● TEXT BLOCK:
- Opening Delimiter -

Which is not to say the Unidata netCDF team is against adopting additional native compression support. There is just a lot to consider. We also have a pretty full workload with the extant dev roadmap; I'm going to tag this as a future release issue so that we can revisit it and give it a proper target, once we have cleared our current slate. For the time being, it's probably better not to invest too much time into a PR in support of adding additional native compression routines. Dynamic filter support will have to fill the gap in the meantime; the tradeoff between portability and compression is going to have to be one made at the individual organization level.
@WardF I hope this issue remains under discussion and you are not ruling out progress here. I believe an lz4 addition can be done as discussed, without impact on the existing API or build for users that choose not to use it.
I’m not ruling it out and will leave it open, but it’s not on the immediate radar internally; I wanted to make that clear before too much work was put into it. We don’t have a lot of bandwidth for this at the moment, to the extent I haven’t had time to go sort out the lz4 options under Windows; I expect it’s no more difficult than zlib, but I won’t be able to worry about that for a while.
The basic addition of, say, lz4 is pretty straightforward. We just need to follow
the bzip2 example in plugins directory.
I would prefer not to have a --enable-lz4 configure flag because as other compressors
are added, we would end up with flag proliferation. A single --enable-filters=
flag would be preferable.
But, as Ward notes, we need to decide what to do about the technical debt:
e.g.maintenance and security-hole checking.
[Ed, maybe we should bring this up with the HDF5 people when they come to visit?]
I'm happy to see that this issue started a discussion on this topic.
I've spoken with our resident modellist, who says that faster parallel compression/decompression would be very useful to us.
Additionally, he would be even more interested in applying GRIB-like lossy compression methods. After all, we rarely need to know that the temperature was 23.23465287 C. He says that he implemented the Grib complex packing algorithm into the netCDF library in the past and that it was quite straightforward. Additionally, the Grib algorithms are already supported by the ECMWF ecCodes library (the one used by cdo, for example) and thus many of the building blocks for user applications are already in place.

- Closing Delimiter -

● WHAT THE TASK REQUIRES:
According to the thread on netCDF compression, which single configure flag would be preferable to --enable-lz4?

● GIVEN DATA:
- Opening Delimiter -

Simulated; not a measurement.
{"formula": "InBr2F", "space_group": "C2/m", "property": "relaxed structure and formation energy", "method": {"name": "r²SCAN+rVV10", "program": "dft", "known_error": "On layered crystals in our tests, it missed measured formation enthalpies by 0.08 eV per atom and volumes by 1.9% on average. Its competing phases and elements may have used any of our builds. Put on one zero, their energies agreed within 0.13 meV per atom in nine of ten, but about one magnetic run in fifty ended in another state."}, "notes": ["A learned potential took the relaxation's first steps, and DFT finished it. No distortion of lower symmetry was looked for, except any that an order of spins or orbitals brings, so the crystal may be unstable against one.", "The hull is built from a list of measured and predicted phases of these elements, in the same method. Most of those were relaxed by a learned potential and then loosely by DFT, which in a few left the potential's cell as it was.", "The formation energy is relative to fcc In, solid Br₂ and F₂ molecules.", "The gap of a halide in r²SCAN+rVV10 is typically 25 to 35% too narrow, by our tests."], "structure": {"cell": {"a": 6.769, "b": 10.487, "c": 6.667, "beta": 108.02}, "sites": [["In", "4g", 0, 0.162, 0], ["Br", "8j", 0.2405, 0.1726, 0.7498], ["F", "4i", 0.1557, 0, 0.1678]], "relaxed_in": "r²SCAN+rVV10", "before_relaxation": {"source": "a calculated one, made by putting other elements into a structure from the Materials Project or the Crystallography Open Database and relaxing it with the learned potential PET-OMat", "space_group": "C2/m", "cell": {"a": 6.952, "b": 10.658, "c": 7.419, "beta": 105.94}, "sites": [["In", "4g", 0, 0.1633, 0], ["Br", "8j", 0.2421, 0.1784, 0.7711], ["F", "4i", 0.1483, 0, 0.1494]]}}, "values": {"formation_energy_eV_per_atom": -1.565, "energy_above_hull_meV_per_atom": 53, "cohesive_energy_eV_per_atom": 3.19, "band_gap_eV": 3.2, "gap_is_direct": false, "least_direct_gap_eV": 3.39, "density_g_per_cm3": 4.33, "volume_Å3_per_atom": 28.13, "magnetic_order": "none", "dimensions_of_bonding": 2, "is_polar": false, "nearest_neighbours_Å": {"In–F": 2.13, "In–Br": 2.66}, "neighbours": {"In": "2 F at 2.13 Å (74° apart) and 4 Br (2 at 2.66 and 2 at 2.67 Å) [InF₂Br₄ octahedron, angles 74 to 99°]", "Br": "2 In at 2.66 and 2.67 Å (93° apart)", "F": "2 In at 2.13 Å (106° apart)"}, "shortest_distances_of_other_pairs_Å": {"In–In": 3.4}, "lowest_mixture_of_other_formulas": [{"formula": "InBr3", "space_group": "C2/m", "share_of_atoms": 0.667, "formation_energy_eV_per_atom": -1.007, "structure_is_from": "the Materials Project"}, {"formula": "InF3", "space_group": "Pnma", "share_of_atoms": 0.333, "formation_energy_eV_per_atom": -2.841, "structure_is_by_analogy": true}], "energy_above_that_mixture_meV_per_atom": 53}, "notes_on_the_results": {"notes": ["Through its 4 Br and 2 F, In shares edges with 3 In.", "The strongest bonds, judged by their lengths, form layers, and the shortest contact between those is Br–Br at 3.74 Å.", "Another structure of this formula, one from Alexandria in space group Immm, lies 45 meV per atom below the crystal. That structure has a formation energy of −1.610 eV per atom and 25.4 Å³ per atom, and is listed with 4 atoms in its primitive cell. On its own mesh of k-points, that structure's gap is 3.0 eV in r²SCAN+rVV10.", "The InF₃ in the mixture lies 9 meV per atom below a measured form, which is in space group R-3c (COD 1535574).", "No moments survive from a start with parallel spins.", "The band gap is indirect, from the zone-boundary point k = (0, 1, 0) to Γ. The least direct gap lies at Γ. Here k is in the reciprocal axes of the conventional cell."]}, "run_times": {"relaxation_and_ground_state": ["r²SCAN+rVV10 single point (8 atoms, 45 k-points, spin-polarised): 12 s on 4 vCPUs (Intel Xeon 6975P-C).", "r²SCAN+rVV10 relaxation (8 atoms, 45 k-points, 8 steps): 22 s on 4 vCPUs (Intel Xeon 6975P-C).", "r²SCAN+rVV10 relaxation (8 atoms, 180 k-points, 2 steps): 3 s on one H100 GPU.", "r²SCAN+rVV10 single point with band energies, 2 runs (8 atoms, 45 k-points): 4 s (bands at 10 k-points) and 9 s (bands at 75 k-points) on 4 vCPUs.", "Together these used 3.1 vCPU-minutes and 3 s of an H100."]}}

- Closing Delimiter -

● SOLUTION:
--enable-filters=